Electrophoretic displays are considered prime examples of the electronic paper category, because of their paper-like appearance and low power consumption.
Examples of commercial electrophoretic displays include the high-resolution active matrix displays used in the Amazon Kindle, Barnes and Noble Nook, Sony Librie, Sony Reader, and iRex iLiad e-readers. These displays are constructed from an electrophoretic imaging film manufactured by E Ink Corporation. The Motorola MOTOFONE F3 was the first mobile phone to use the technology, in an effort to help eliminate glare from direct sunlight during outdoor use.
Electrophoretic displays can be manufactured using the Electronics on Plastic by Laser Release (EPLaR) process developed by Philips Research to enable existing AM-LCD manufacturing plants to create flexible plastic displays.
In the 1990s another type of electronic paper was invented by Joseph Jacobson, who later co-founded the E Ink Corporation which formed a partnership with Philips Components two years later to develop and market the technology. In 2005, Philips sold the electronic paper business as well as its related patents to Prime View International. This used tiny microcapsules filled with electrically charged white particles suspended in a colored oil. In early versions, the underlying circuitry controlled whether the white particles were at the top of the capsule (so it looked white to the viewer) or at the bottom of the capsule (so the viewer saw the color of the oil). This was essentially a reintroduction of the well-known electrophoretic display technology, but the use of microcapsules allowed the display to be used on flexible plastic sheets instead of glass.
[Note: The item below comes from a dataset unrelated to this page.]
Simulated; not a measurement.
{"formula": "Sc2CoAl3", "space_group": "P6_3/mmc", "property": "plasma frequency and Fermi velocity", "method": {"name": "r²SCAN", "program": "The DFT code and BoltzTraP2 26.3.1", "known_error": "In our tests on 28 metals, its plasma frequencies missed the measured ones by 13% in the median and were mostly too high, most of all in the magnets Fe and FeSn, at 1.7 and 2.6 times the measured."}, "notes": ["BoltzTraP2 interpolated the bands from 216 irreducible k-points. The sums over the Fermi surface are at 300 K, without spin–orbit coupling. The plasma frequency is Drude's, unscreened. All electrons are taken to have one mean free path λ, which isn't calculated. Correlations that make electrons heavier are left out.", "These are the figures of the magnetic order that is given, and can change much with that order.", "The remaining notes are on the crystal's structure and ground state.", "r²SCAN can give a metal moments that are too large, or that the real one lacks, and can choose the wrong order."], "structure": {"cell": {"a": 5.268, "c": 8.238}, "sites": [["Sc", "4f", "1/3", "2/3", 0.0564], ["Co", "2a", 0, 0, 0], ["Al", "6h", 0.8358, 0.6716, 0.25]], "relaxed_in": "r²SCAN", "starting_structure": "a calculated one from the Open Quantum Materials Database"}, "values": {"plasma_frequency_eV": 1.85, "rms_fermi_velocity_1e5_m_per_s": 3.34, "resistivity_times_mean_free_path_1e-16_ohm_m2": 51.9, "lowest_plasma_frequency_eV": 1.62, "highest_plasma_frequency_eV": 2.24, "resistivity_times_mean_free_path_along_best_axis_1e-16_ohm_m2": 36.2, "resistivity_times_mean_free_path_along_worst_axis_1e-16_ohm_m2": 66.2, "spin_polarisation_of_current_percent": 3}, "ground_state": {"method": "r²SCAN", "program": "dft", "energy_above_hull_meV_per_atom": 0, "magnetic_order": "ferrimagnetic"}, "notes_on_the_results": {"notes": ["The plasma frequency is 1.62 eV in the ab plane and 2.24 along c, with a root mean square of 1.85.", "The resistivity times λ is 66.2 × 10⁻¹⁶ Ω m² in the ab plane and 36.2 along c, with a harmonic mean of 51.9.", "The mean plasma frequency is 1.33 eV for the majority spin and 1.29 eV for the minority spin, which add in squares. In these sums the two spins have 0.08 and 0.11 states per eV and atom, with root-mean-square velocities of 3.70 and 3.05 × 10⁵ m/s. With one relaxation time, the current's spin polarisation is 3%, in favour of the majority spin."]}, "run_times": {"this_property": ["r²SCAN single point with band energies, 5 runs (12 atoms, 864 k-points, spin-polarised): from 17 s (bands at 48 k-points) to 37 s (bands at 320 k-points) on 16 vCPUs (AMD EPYC), summing to 2.3 min.", "BoltzTraP2, band interpolation and Boltzmann transport, 3 runs (12 atoms, 15 bands): from 4 s (48 irreducible k-points) to 5 s (216 irreducible k-points) on 4 vCPUs (AMD EPYC), summing to 13 s.", "Together these used 38 vCPU-minutes."]}}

One early version of electronic paper consists of a sheet of very small transparent capsules, each about 40 micrometres across. Each capsule contains an oily solution containing black dye (the electronic ink), with numerous white titanium dioxide particles suspended within. The particles are slightly negatively charged, and each one is naturally white.
The microcapsules are held in a layer of liquid polymer, sandwiched between two arrays of electrodes, the upper of which is made transparent. The two arrays are aligned so that the sheet is divided into pixels, which each pixel corresponding to a pair of electrodes situated either side of the sheet. The sheet is laminated with transparent plastic for protection, resulting in an overall thickness of 80 micrometres, or twice that of ordinary paper.
Appearance of pixelsThe network of electrodes is connected to display circuitry, which turns the electronic ink 'on' and 'off' at specific pixels by applying a voltage to specific pairs of electrodes. Applying a negative charge to the surface electrode repels the particles to the bottom of local capsules, forcing the black dye to the surface and giving the pixel a black appearance. Reversing the voltage has the opposite effect - the particles are forced from the surface, giving the pixel a white appearance. A more recent incarnation of this concept requires only one layer of electrodes beneath the microcapsules.